The BASCOM scanning of the bus is finds about 50 devices / second , and reading a specific sensors value to a uC should be about 13 devices / second.

 

 

Topology

Of the 1w-net - that is an issue we will not cover so much. Star-net, bus-net? It seems like you can mix that. It is a bus-net, but not so sensitive about that.

 

 

The benefit of the 1-wire bus

Each device is individual - and you can communicate with it over the media of 2 wires. Still, you can address one individual device, if you like. Get its value. There are 64 ^ 2 unique identifications-numbers.

 

Naturally, if lot of cables are unwanted, this is a big benefit. And you only occupy 1 processor pin.

 

DS supplies with different types of devices, which all are made for interfacing an uC - directly. No extra hardware. There are sensors, so you can get knowledge about the real world, and there are also potentiometers and relays, so you can do something about it. On the very same bus.

 

And the Ibutton approach from DS (ever heard of it?) is based on 1wire technology.

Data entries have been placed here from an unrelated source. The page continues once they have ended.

Calculated properties

crystal, symmetry, case, method, remark, result
Ru2Ge3, Pbcn, "substitutional In on the Ge site (InGe), site 8d at 0.13 0.4 0.4", r2SCAN with HSE06 band edges, -, transition level above valence band (0/-1) 0.00 eV; transition level below conduction band (0/-1) 0.87 eV
Li2CdSiS4, Pmn2_1, vacancy on the Cd sublattice (VCd), r2SCAN with HSE06 band edges, further charges may be stable, transition level above valence band (+2/0) 0.86 eV; transition level below conduction band (+2/0) 3.00 eV; transition level above valence band (-1/-2) 1.80 eV; transition level below conduction band (-1/-2) 2.06 eV
CuAu-I ordered InGaAs2, -, "defect pair of substitutional Si on the Ga site and a vacancy on the Ga sublattice (SiGa–VGa), an ordered alloy", r2SCAN meta-GGA, Si_Ga–v_Ga(-2) can rearrange into a lower defect; Si_Ga–v_Ga can rearrange into a lower defect, transition level above valence band (-1/-2) 0.24 eV
half-Heusler ScNiBi, -, substitutional Te on the Bi site (TeBi), r2SCAN with HSE06 band edges, -, transition level above valence band (+1/0) 0.24 eV; transition level below conduction band (+1/0) 0.02 eV
antifluorite Mg2Ge, -, vacancy on the Ge sublattice (VGe), DD-RSH-CAM, further charges may be stable, transition level above valence band (+2/+1) 0.45 eV; transition level below conduction band (+2/+1) 0.04 eV; transition level above valence band (+1/0) 0.49 eV; transition level below conduction band (+1/0) 0.00 eV
Cu2HgSiTeS3, Cm, substitutional Mg on the Cu site (MgCu), r2SCAN with HSE06 band edges, -, transition level above valence band (+1/0) 1.20 eV; transition level below conduction band (+1/0) 0.01 eV
BaP3, C2/m, "substitutional O on the P site (OP), site 8j at 0.08 0.27 0.71", r2SCAN+rVV10 with HSE06 band edges, further charges may be stable, transition level above valence band (+1/-1) 0.74 eV; transition level below conduction band (+1/-1) 0.43 eV
SnGeTe2, R3m, vacancy on the Sn sublattice (VSn), r2SCAN+rVV10 with HSE06 band edges, "Its formation energy is below zero at every Fermi level, so either the crystal takes up this defect in bulk, or a competing phase that would limit it isn't listed", transition level above valence band (0/-1) 0.01 eV; transition level below conduction band (0/-1) 0.27 eV; transition level above valence band (-1/-2) 0.03 eV; transition level below conduction band (-1/-2) 0.25 eV
orthorhombic AgGaS2, -, substitutional Mg on the Ga site (MgGa), HSE06 hybrid DFT, further charges may be stable, transition level above valence band (+1/-1) 0.16 eV; transition level below conduction band (+1/-1) 2.22 eV
zinc blende ZnO, -, substitutional Cl on the O site (ClO), r2SCAN with HSE06 band edges, further charges may be stable, transition level above valence band (+1/0) 2.37 eV; transition level below conduction band (+1/0) 0.03 eV
beta-InSe, P6_3/mmc, substitutional P on the Se site (PSe), DD-RSH-CAM, -, transition level above valence band (0/-1) 0.49 eV; transition level below conduction band (0/-1) 1.05 eV
YSnF7, P2_1/c, "substitutional S on the F site (SF), site 4e at 0.02 0.74 0.95", r2SCAN with HSE06 band edges, further charges may be stable, transition level above valence band (0/-1) 4.96 eV; transition level below conduction band (0/-1) 2.71 eV
tetragonal LaVO4, I4_1/amd, substitutional Si on the vanadium site (Si_V), HSE06 hybrid DFT, further charges may be stable, transition level above valence band (0/-1) 1.05 eV; transition level below conduction band (0/-1) 3.54 eV
Cd4Te3Se, Pmm2, substitutional F on the Se site (FSe), r2SCAN+rVV10 with HSE06 band edges, -, transition level above valence band (+1/-1) 1.08 eV; transition level below conduction band (+1/-1) 0.31 eV
β-Si3N4, -, defect pair of substitutional Hf on the Si site and a vacancy on the N sublattice (HfSi–VN), HSE06 hybrid DFT, -, transition level above valence band (+3/+1) 0.27 eV; transition level below conduction band (+3/+1) 5.50 eV; transition level above valence band (+1/0) 2.15 eV; transition level below conduction band (+1/0) 3.63 eV; transition level above valence band (0/-1) 2.94 eV; transition level below conduction band (0/-1) 2.84 eV
sillenite-type Bi12SiO20, -, vacancy on the Bi sublattice (VBi), r2SCAN with HSE06 band edges, -, transition level above valence band (+2/+1) 0.57 eV; transition level below conduction band (+2/+1) 3.04 eV; transition level above valence band (+1/-3) 1.14 eV; transition level below conduction band (+1/-3) 2.47 eV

Maybe something to pick up.

 

BASCOM let you use an uC with 1wire-devices so easy, that (since now) that also has to count as a benefit - maybe one of the largest. ;-)

 

 

The disadvantages of the 1-wire bus

So far as I know, DS is the only manufacturer of sensors for the bus. Some people think their devices are expensive. And, until now, it was really difficult to communicate with the devices. Particularly when using the benefit of several devices on one bus. Still some people say that the 1w-bus is slow - but I don't think so.